Waiting at the station to board the tube on the way to see Bright Eyes, I eavesdropped on a pair of late-teens standing near me. They didnt have tickets and were hoping to score some from a tout.
“Looks like we’re going to get there at exactly 9pm. That’s gonna be too late” said one.
“Maybe he’ll be on late, you know how much of a nutter he is” said the other.
“Yes! He’s a massive druggy!”
“He’s not a druggy…” scoffed the first.
“He’s such a massive druggy!”
I left them to it as I got on the train. But I hoped they made it in to Shepherd’s Bush Empire. These guys had touched on one of the elements that make Conor Oberst the cult figure he is: his myth. The truth is, he’s not very much of a druggy at all at least not these days but it’s stories like this that contributed to selling out the Empire two nights running. The other element is the music, which has become an essential soundtrack to the universal disaffection that is the post 9/11 landscape.
When he last played the UK, in February, he was accompanied by four other musicians only, showcasing material from Cassadaga that the band hadn’t quite grown into. Tonight saw the band perform songs from that penetrating record with a conviction that was missing then, to an audience that now has those weighty epistles etched across its collective brow. In addition, we had strings, woodwind, synths and matching white outfits. “It’s like watching angels play” said my plus one.
Four Winds, Oberst’s apocalyptic hoe-down, is fast becoming a Bright Eyes classic, as is new single When The Brakeman Turns My Way. Oberst’s voice remained tremulous throughout, reaching apoplectic levels of impassioned rage as he spat out Middleman: “The dead can hide beneath the ground and the birds can always fly/But the rest of us to what we must, in constant compromise”.
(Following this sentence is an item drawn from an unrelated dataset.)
Computed values

Within GGA-PBEsol, the (11-20) face of Hf3NbC2Si2 (space group P3m1, trigonal) (6.4 Å film) is found to have an E_vac − EF of 3.43 eV.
Computed values

Boltzmann equation in r2SCAN predicts that Tl4CdZn5Te8 (C2) (temperature: 300) has an average κL at 300 K (BTE, r2SCAN) of 0.44 W/(m K), a smallest principal value of the lattice thermal conductivity tensor at 300 K from the Boltzmann transport equation with r²SCAN of 0.41 W/(m K), a ratio of κL in the most conductive direction to that in the least conductive at 300 K (Boltzmann transport, r²SCAN) of 1.24, a mean fractional phonon linewidth ⟨Γ/ω⟩ at T = 300 K from r²SCAN of 5.3 % and a relative coherence contribution to the lattice thermal conductivity at 300 K (r2SCAN) of 33 %.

The gorgeous Lime Tree made the Empire hold its breath, and indeed this gig if nothing else proved that Cassadaga is a watershed release both in Oberst’s career and the lives of the young fans who actually understand what he is saying, rather than see him as an unpredictable ‘druggy’.
That said, the best moments came from earlier albums. I’m Wide Awake It’s Morning was represented by At The Bottom Of Everything, a rocky, up-tempo version of Lua, but sadly no Road To Joy. In its place as Oberst’s ‘I’m gonna break stuff’ track was Digital Ash In A Digital Urn’s I Believe In Symmetry, thus far Oberst’s greatest song, thanks to its soaring refrain: “The instinct of the blind insect/Who never thinks not to accept its fate/That’s faith, there’s happiness in death.” He knocked over an amp at the end of the song and trudged off stage, having made his point.